On the ML side, the blackboxes can be further optimized to increase the accuracy specially for the noisy multi-axis datasets. There are lots of architectures that one could exploit. We tried to present the problem in a way that that would facilitate for researchers from the machine-learning community to explore and contribute to this field. we emphasize on the importance of understanding the theory so one can know limitations and assumptions of various tools. This is the essence of using the graybox approach, as opposed to using only a blackbox (which is often criticized in the physics community). Moreover, one could make use of existing results in machine-learning that deals with incomplete training data58,59,60,61. These could be leveraged to reduce the number of required experiments, which would be useful particularly for higher dimensional systems.

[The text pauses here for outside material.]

["Si", 0.0003, 0.3339, 0.054], ["C", 0.1667, 0.5, 0.0674], ["C", 0.3333, 0.8333, 0.0674], ["C", 0.1667, 1.0, 0.0674], ["C", 0.3333, 0.3333, 0.0674], ["C", 0.5, 0.6667, 0.0674], ["C", 0.5, 0.1667, 0.0674], ["C", 0.6667, 0.5, 0.0674], ["C", 0.8333, 0.8333, 0.0674], ["C", 0.6667, 1.0, 0.0674], ["C", 0.8333, 0.3333, 0.0674], ["C", 0.0, 0.6667, 0.0674], ["C", 0.0, 0.1667, 0.0674], ["Si", 0.1667, 0.5, 0.1081], ["Si", 0.3333, 0.8333, 0.1081], ["Si", 0.1667, 1.0, 0.1081], ["Si", 0.3333, 0.3333, 0.1081], ["Si", 0.5, 0.6667, 0.1081], ["Si", 0.5, 0.1667, 0.1081], ["Si", 0.6667, 0.5, 0.1081], ["Si", 0.8333, 0.8333, 0.1081], ["Si", 0.6667, 1.0, 0.1081], ["Si", 0.8333, 0.3333, 0.1081], ["Si", 0.0, 0.6667, 0.1081], ["Si", 0.0, 0.1667, 0.1081], ["C", 0.1667, 0.6667, 0.1216], ["C", 0.3333, 0.0, 0.1216], ["C", 0.1667, 0.1667, 0.1216], ["C", 0.3333, 0.5, 0.1216], ["C", 0.5, 0.8333, 0.1216], ["C", 0.5, 0.3333, 0.1216], ["C", 0.6667, 0.6667, 0.1216], ["C", 0.8333, 0.0, 0.1216], ["C", 0.6667, 0.1667, 0.1216], ["C", 0.8333, 0.5, 0.1216], ["C", 0.0, 0.8333, 0.1216], ["C", 0.0, 0.3333, 0.1216], ["Si", 0.1667, 0.6667, 0.1622], ["Si", 0.3333, 0.0, 0.1622], ["Si", 0.1667, 0.1667, 0.1622], ["Si", 0.3333, 0.5, 0.1622], ["Si", 0.5, 0.8333, 0.1622], ["Si", 0.5, 0.3333, 0.1622], ["Si", 0.6667, 0.6667, 0.1622], ["Si", 0.8333, 0.0, 0.1622], ["Si", 0.6667, 0.1667, 0.1622], ["Si", 0.8333, 0.5, 0.1622], ["Si", 0.0, 0.8333, 0.1622], ["Si", 0.0, 0.3333, 0.1622], ["C", 1.0, 0.5, 0.1755], ["C", 0.1667, 0.8333, 0.1755], ["C", 0.0, 0.0, 0.1755], ["C", 0.1667, 0.3333, 0.1755], ["C", 0.3333, 0.6667, 0.1755], ["C", 0.3333, 0.1667, 0.1755], ["C", 0.5, 0.5, 0.1755], ["C", 0.6667, 0.8333, 0.1755], ["C", 0.5, 1.0, 0.1755], ["C", 0.6667, 0.3333, 0.1755], ["C", 0.8333, 0.6667, 0.1755], ["C", 0.8333, 0.1667, 0.1755], ["Si", 1.0, 0.5, 0.2162], ["Si", 0.1667, 0.8333, 0.2162], ["Si", 0.0, 0.0, 0.2162], ["Si", 0.1667, 0.3333, 0.2162], ["Si", 0.3333, 0.6667, 0.2162], ["Si", 0.3333, 0.1667, 0.2162], ["Si", 0.5, 0.5, 0.2162], ["Si", 0.6667, 0.8333, 0.2162], ["Si", 0.5, 1.0, 0.2162], ["Si", 0.6667, 0.3333, 0.2162], ["Si", 0.8333, 0.6667, 0.2162], ["Si", 0.8333, 0.1667, 0.2162], ["C", 0.1667, 0.6667, 0.2297], ["C", 0.3333, 0.0, 0.2297], ["C", 0.1667, 0.1667, 0.2297], ["C", 0.3333, 0.5, 0.2297], ["C", 0.5, 0.8333, 0.2297], ["C", 0.5, 0.3333, 0.2297], ["C", 0.6667, 0.6667, 0.2297], ["C", 0.8333, 0.0, 0.2297], ["C", 0.6667, 0.1667, 0.2297], ["C", 0.8333, 0.5, 0.2297], ["C", 0.0, 0.8333, 0.2297], ["C", 0.0, 0.3333, 0.2297], ["H", 0.1667, 0.6667, 0.2527], ["H", 0.3333, 0.0, 0.2527], ["H", 0.1667, 0.1667, 0.2527], ["H", 0.3333, 0.5, 0.2527], ["H", 0.5, 0.8333, 0.2527], ["H", 0.5, 0.3333, 0.2527], ["H", 0.6667, 0.6667, 0.2527], ["H", 0.8333, 0.0, 0.2527], ["H", 0.6667, 0.1667, 0.2527], ["H", 0.8333, 0.5, 0.2527], ["H", 0.0, 0.8333, 0.2527], ["H", 0.0, 0.3333, 0.2527], ["O", 0.2108, 0.8652, 0.7741], ["Ta", 0.1987, 0.9908, 0.9379], ["O", 0.5034, 0.4341, 0.9052], ["O", 0.3504, 0.7251, 0.7372], ["O", 0.6142, 0.9855, 0.8797], ["Zr", 0.9947, 0.9392, 0.8808], ["O", 0.5935, 0.6677, 0.7438], ["O", 0.1644, 0.8447, 0.9653], ["Zr", 0.8223, 0.1372, 0.8833], ["O", 0.5523, 0.4031, 0.8536], ["O", 0.4263, 0.5711, 0.8593], ["O", 0.8727, 0.2968, 0.7285], ["Zr", 0.1187, 0.1443, 0.6575], ["O", 0.008, 0.5657, 0.7511], ["Ta", 0.9295, 0.9581, 0.7325], ["O", 0.3066, 0.0249, 0.8226], ["O", 0.8143, 0.7623, 0.8718], ["Ta", 0.3639, 0.3922, 0.8771], ["Ta", 0.1701, 0.8276, 0.8336], ["O", 0.8652, 0.908, 0.7717], ["O", 0.3388, 0.5715, 0.6701], ["O", 0.7591, 0.9891, 0.7279], ["O", 0.8683, 0.0036, 0.9139], ["Ta", 0.4791, 0.763, 0.6573], ["O", 0.1256, 0.0562, 0.7448], ["O", 0.5281, 0.2179, 0.6686], ["Zr", 0.7095, 0.5524, 0.8854], ["O", 0.3515, 0.8228, 0.8434], ["O", 0.1746, 0.8197, 0.7106], ["O", 0.3997, 0.258, 0.7946], ["O", 0.6705, 0.6837, 0.9187], ["Zr", 0.8624, 0.1843, 0.6943], ["O", 0.0982, 0.6205, 0.8266], ["Ta", 0.9166, 0.4575, 0.8326], ["O", 0.3122, 0.1421, 0.9644], ["O", 0.8401, 0.1369, 0.7988], ["Zr", 0.5047, 0.7963, 0.8574], ["O", 0.2042, 0.0244, 0.6721], ["O", 0.0957, 0.5986, 0.6694], ["O", 0.1264, 0.8548, 0.8697], ["Zr", 0.4284, 0.5793, 0.9334], ["O", 0.3208, 0.6533, 0.6231], ["Ta", 0.4725, 0.3487, 0.6522], ["O", 0.9589, 0.2999, 0.913], ["Zr", 0.2006, 0.0617, 0.7846], ["O", 0.6866, 0.8456, 0.9653], ["O", 0.4605, 0.7583, 0.9083], ["O", 0.0903, 0.1366, 0.8029], ["Ta", 0.1824, 0.7381, 0.7439], ["O", 0.5039, 0.9876, 0.9643], ["O", 0.8629, 0.1865, 0.9637], ["O", 0.4998, 0.5074, 0.9652], ["O", 0.5573, 0.9072, 0.7711], ["O", 0.0597, 0.3101, 0.6722], ["O", 0.9776, 0.4807, 0.9636], ["Ta", 0.6542, 0.1691, 0.6473], ["O", 0.8939, 0.3009, 0.8544], ["O", 0.5128, 0.0188, 0.6223], ["Zr", 0.0498, 0.2068, 0.9364], ["O", 0.3372, 0.9826, 0.9152], ["O", 0.0056, 0.0188, 0.6246], ["O", 0.6594, 0.1951, 0.7681], ["O", 0.0066, 0.4935, 0.6228], ["O", 0.3074, 0.3058, 0.6717], ["Ta", 0.5623, 0.8131, 0.7348], ["Ta", 0.4491, 0.2278, 0.8303], ["O", 0.8086, 0.1719, 0.6223], ["O", 0.4934, 0.4867, 0.6226], ["O", 0.84, 0.4215, 0.7962], ["O", 0.1543, 0.1163, 0.9129], ["O", 0.0053, 0.0092, 0.9645], ["O", 0.828, 0.3283, 0.6666], ["O", 0.8134, 0.5232, 0.6919], ["Ta", 0.8101, 0.3857, 0.7551], ["O", 0.6556, 0.3332, 0.6225], ["Ta", 0.1625, 0.4816, 0.65], ["O", 0.1764, 0.3351, 0.9663], ["Ta", 0.8966, 0.5495, 0.6559], ["O", 0.6883, 0.1664, 0.9176], ["O", 0.929, 0.0567, 0.8577], ["Ta", 0.1839, 0.8473, 0.6664], ["O", 0.9823, 0.751, 0.6657], ["O", 0.5765, 0.5114, 0.6774], ["O", 0.9777, 0.0704, 0.6949], ["O", 0.8734, 0.7788, 0.7186], ["Ta", 0.8193, 0.8231, 0.9405], ["Ta", 0.6454, 0.0632, 0.7971], ["O", 0.8315, 0.5367, 0.8529], ["O", 0.6528, 0.9032, 0.8256], ["Zr", 0.689, 0.5838, 0.7126], ["O", 0.3305, 0.1899, 0.6236], ["O", 0.6866, 0.4478, 0.7433], ["O", 0.2568, 0.4132, 0.9083], ["O", 0.8054, 0.474, 0.9119], ["O", 0.589, 0.1647, 0.826], ["O", 0.1629, 0.3381, 0.6225], ["O", 0.9973, 0.8451, 0.9213], ["O", 0.3744, 0.85, 0.6676], ["O", 0.03, 0.8745, 0.8168], ["O", 0.6218, 0.815, 0.6263], ["Zr", 0.5108, 0.9612, 0.9225], ["Zr", 0.8926, 0.9818, 0.8121], ["O", 0.8352, 0.6939, 0.9663], ["O", 0.6812, 0.3275, 0.9646], ["O", 0.5687, 0.7793, 0.6935], ["O", 0.8279, 0.6205, 0.6243], ["O", 0.184, 0.8369, 0.6247], ["Ta", 0.8249, 0.3496, 0.9377], ["O", 0.3476, 0.6552, 0.9636], ["O", 0.6744, 0.0496, 0.6749], ["O", 0.2892, 0.2141, 0.8564]]}, "definitions": "The barrier for holes is the channel's valence edge less the insulator's, and that for electrons is the insulator's conduction edge less the channel's. By our own rule, the glass's valence edge passes over one filled level for every 20 anions, which in oxides usually puts it 0.2 to 0.7 eV under the highest, and with nitrogen can put it further. Its conduction edge passes over up to as many empty levels that are spread over fewer than ten atoms.", "run_times": ["r²SCAN and HSE06 on the channel's crystal (8 atoms): 8 s on 16 vCPUs (Intel Xeon).", "melt, quench and vibrations of the glass with PET-MAD, 6 runs (99 atoms): 1,758 to 2,033 s each on 4 vCPUs (AMD EPYC).", "r²SCAN relaxation of the glass in the DFT code, 6 runs (99 atoms): 160 to 727 s each on 16 vCPUs (AMD EPYC, Intel Xeon).", "levels of the glass in the DFT code, once with HSE06 and twice with dielectric-dependent PBE0, 6 runs (99 atoms): 276 to 419 s each on 16 vCPUs (AMD EPYC, Intel Xeon).", "melt and quench of the insulator on the channel with PET-MAD, 10 runs (279 atoms): 811 to 1,523 s each on 16 vCPUs (AMD EPYC).", "r²SCAN relaxation of the stack in the DFT code, 10 runs (375 atoms): 249 to 514 s each on 16 vCPUs (Intel Xeon)."]}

In summary, we have established a general ML tool that integrates the concept of a graybox with the problem of characterizing (and eventually controlling) an open quantum system relative to a set of given control capabilities. We made every effort to present the result in a way that is palatable for both the physics and the ML community, with the hopes of establishing a bridge between the two communities. We believe this interaction to be necessary in order to achieve efficient and robust protocols that can tackle the extremely relevant problem of high-quality control of multiple qubits in Noisy Intermediate-Scale Quantum era machines and beyond.